7 House Democrats Join Republicans Urging Biden to Reverse Natural Gas Export Pause

Seven congressional Democrats joined their Republican colleagues in a letter on Monday, expressing their concern with a new decision by President Joe Biden last month to pause exports of liquified natural gas (LNG).

Congressional Energy Export Caucus co-chairs Henry Cuellar (D-Texas) and Luis Correa (D-Calif.) joined their Republican caucus co-chairs, Carol Miller (R-W.Va.) and Jody Arrington (R-Texas), in a Monday, Feb. 5 letter that pushes back on a Jan. 26 decision by the Biden administration to halt LNG exports, citing climate change concerns.

The letter was signed by 10 more Republican House members and five additional Democrats in the House: Reps. Mary Sattler Peltola of Alaska, Vicente Gonzalez of Texas, Jared Golden of Maine, Jim Costa of California, and Marie Gluesenkamp Perez of Washington.
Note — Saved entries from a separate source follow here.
Calculated properties

At the RPBE//r2SCAN+rVV10 level, the etch step Cl2(g) → 2 Cl (each on 1 Ru) (Cl2 breaking its Cl-Cl bond) on bare RuO2(110) (1.18 nm² cell) (remark: not checked against measurements; its electronic state is in doubt; r2SCAN+rVV10's magnetism here may be an artefact) shows a reaction energy (from the separated reactants to the product) of -1.90 eV.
Simulation summary

When a freestanding sheet of Be1 C1 S1 Si1 (2L, θ = 180°, S atop C) is calculated with PBE+D3, the binding energy of the two layers is 0.274 J/m².

When C1 Hf1 N1 Zr1 [#156] (SL with (m, n) = (1, 1)) is calculated with r²SCAN, the density of states within about 0.4 eV of the Fermi level is 0.297 states/eV per atom.

When ordered SnS$_{0.25}$Se$_{0.75}$ [#6] is calculated with DFT-LDA, the mean electron effective mass is 0.15 m_e.

When Fe2 Ni1 Pt1 [#123] (SL with (m, n) = (2, 2)) is calculated with RPBE (remark: doubtful: it includes the strain energy of another functional's geometry), the formation energy is -0.13 eV/atom.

DFT results

When amorphous Ta95Al5 oxide is calculated with r2SCAN+rVV10 (remark: a learned potential made the glass), the vibrational specific heat (harmonic, T = 500 K) is 0.355 J/(g K) and the vibrational specific heat (harmonic, T = 600 K) is 0.368 J/(g K).

When amorphous C:H (5 at.% H, mass density 3.084 g cm⁻³) is calculated with r2SCAN+rVV10 (remark: a learned potential made the glass; the glass is under strong stress), the vibrational specific heat (harmonic, T = 100 K) is 0.0518 J/(g K), the vibrational specific heat (harmonic, T = 150 K) is 0.155 J/(g K), the vibrational specific heat (harmonic, T = 200 K) is 0.300 J/(g K), the vibrational specific heat (harmonic, T = 250 K) is 0.469 J/(g K), the vibrational specific heat (harmonic, T = 300 K) is 0.644 J/(g K) and the vibrational specific heat (harmonic, T = 400 K) is 0.967 J/(g K).

We ran r2SCAN on amorphous tantalum-silicon (80 at.% Ta and 20 at.% Si) (remark: a learned potential made the glass) and found that its vibrational specific heat (harmonic, T = 100 K) is 0.109 J/(g K), its vibrational specific heat (harmonic, T = 150 K) is 0.132 J/(g K), its vibrational specific heat (harmonic, T = 200 K) is 0.144 J/(g K), its vibrational specific heat (harmonic, T = 250 K) is 0.151 J/(g K), its vibrational specific heat (harmonic, T = 300 K) is 0.155 J/(g K) and its vibrational specific heat (harmonic, T = 400 K) is 0.159 J/(g K).

We ran r2SCAN+rVV10 on amorphous Sb–Te–Se (33 at.% Sb, 31 at.% Te and 36 at.% Se) (remark: a learned potential made the glass) and found that its vibrational specific heat (harmonic, T = 500 K) is 0.228 J/(g K) and its vibrational specific heat (harmonic, T = 600 K) is 0.229 J/(g K).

{"formula": "CaF6LiSc", "sg": "P-6, No. 174", "xc": "AK13", "relative permittivity εr (electronic contribution, averaged over directions)": 2.409, "long-wavelength index of refraction (isotropic average)": 1.552, "birefringence Δn (ne − no)": 0.048}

DFT results

Calculations on an In atom (neighbours O at 2.09, 2.10, 2.10, 2.14 and 2.23 Å; nearest metal Zn at 2.93 Å; 3.35 Å from the defect) at interstitial H (charge 0; as H on metal; nearest metals Zn at 1.8 Å, Ga at 3.1 Å, Zn at 3.2 Å, In at 3.2 Å and In at 3.3 Å) in low-density amorphous InGaZnO4 (5.24 g/cm³) with HSE06 on r2SCAN geometries (remark: a learned potential made the glass; this form is never the stable one in HSE06) yield a local s spin magnetization inside the PAW sphere of -0.001 electrons, a p contribution to the atom's net spin in its projector augmented-wave (PAW) sphere of -0.001 electrons and a spin-up minus spin-down d occupation in the atom's PAW sphere of 0.000 electrons.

| crystal | space group | system | method | remark | result |
|---|---|---|---|---|---|
| VFe2Pd6 | Fmmm | -3% uniaxial strain along [001], other dimensions held | r2SCAN meta-GGA | doubtful | DOS within ~0.2 eV of EF 0.658 states/eV per atom; spin polarization around the Fermi energy -51.41 %; maximum spin magnetic moment on a single atom 3.317 μB; strain energy 9.330 meV atom⁻¹; applied uniaxial stress (σ > 0 for tension) -7.089 GPa |
| Ca₂Pt₂In | C2/c, monoclinic | (100) in-plane biaxial strain of +1.5%, no out-of-plane cell relaxation | r2SCAN meta-GGA | - | DOS within ~0.2 eV of EF 0.331 states/eV per atom; strain energy 5.317 meV atom⁻¹; mean in-plane stress (negative in compression) 2.409 GPa |
| Au₃InSn₂ | P4mm, tetragonal | - | rev-vdW-DF2 | - | DOS within ~0.2 eV of EF 0.427 states/eV per atom |
| CoAgAl₂ | Fm-3m, cubic | at p = 7.5 GPa | SCAN | - | DOS within ~0.2 eV of EF 0.543 states/eV per atom; average Fermi velocity 5.426 10⁵ m/s |
| Ta3Mo5 | Imm2 | - | HSE12s | - | DOS within ~0.2 eV of EF 0.414 states/eV per atom |
| ScPd₆Pb₂ | P-62m, hexagonal | - | DFT (PBEsol) | - | DOS within ~0.2 eV of EF 0.319 states/eV per atom; GH 36.45 GPa; Young's modulus (Voigt–Reuss–Hill average) 100.1 GPa; elastic stiffness constant C11 203.4 GPa; elastic stiffness constant C12 117.8 GPa; elastic stiffness constant C13 103.9 GPa |
| Sn3Si2 | R-3m | at 2 GPa | r2SCAN meta-GGA | - | DOS within ~0.2 eV of EF 0.030 states/eV per atom |
| Ti₆NiPt | Pm-3, cubic | - | r²SCAN+rVV10 | - | DOS within ~0.2 eV of EF 1.151 states/eV per atom |
| CeLaCd3Pb3 | P-4m2 | - | revTPSS | - | DOS within ~0.2 eV of EF 1.171 states/eV per atom |
| Hf2Mn | I4/mmm | - | vdW-DF-cx | - | DOS within ~0.2 eV of EF 1.447 states/eV per atom; average Fermi velocity 2.512 10⁵ m/s; GH 39.84 GPa; Young's modulus (Voigt–Reuss–Hill average) 109.3 GPa; elastic stiffness constant C11 261.2 GPa; elastic stiffness constant C12 81.11 GPa |
| ZrHf₂S | Cmcm, orthorhombic | - | BEEF-vdW | - | DOS within ~0.2 eV of EF 0.594 states/eV per atom |
| PdTeI₂ | P2₁/m, monoclinic | +0.75% [100]/[010] shear strain | r²SCAN+D3(BJ) | doubtful: this method may have relaxed the cell to another structure than the given one | DOS within ~0.2 eV of EF 0.071 states/eV per atom |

The letter argues that continued liquified natural gas exports from the United States are critical to serve the energy needs of allies and partners across Europe during the ongoing war between Ukraine and Russia.

Russia was a leading exporter of LNG and other fossil fuels prior to its invasion of Ukraine in February 2022. U.S. exports of LNG rose after the invasion, with many European nations shifting away from Russian-supplied fossil fuel products and adopting U.S.-supplied energy as an alternative.

The letter by the bipartisan group of lawmakers further argues that continued exports of U.S. LNG actually better serves the Biden administration’s stated goal of reducing global emissions, as the U.S. fossil fuel industry has better emissions standards than Russia.

“Unlike the United States—where methane emissions are modest, regulated, and declining—Russia’s natural gas production facilities and distribution networks are old, largely unregulated, and leaky,” the letter reads.

The Feb. 5 letter also notes that the increased reliance on U.S. exports of LNG supports the domestic economy, with the natural gas industry providing an estimated 10 million U.S. jobs.

“For these reasons, we urge you to direct the U.S. Department of Energy to issue U.S. LNG export licenses more rapidly rather than stop or pause the process,” the letter from the bipartisan group states.

The letter, organized by the Congressional Energy Export Caucus, represents one of several statements issued by lawmakers pushing back on the Biden administration’s decision to pause exports of LNG. Meanwhile, 150 House Republicans organized a separate letter to President Biden on Sunday, Feb. 4, urging the president to end the export pause “and expeditiously approve all pending applications to increase the global supply of natural gas.”

Sens. Manchin, Fetterman, Casey Distance From Export Pause

The seven House Democrats who signed onto the Feb. 5 letter aren’t the only members of President Biden’s party who are at odds with his decision to pause exports of liquified natural gas.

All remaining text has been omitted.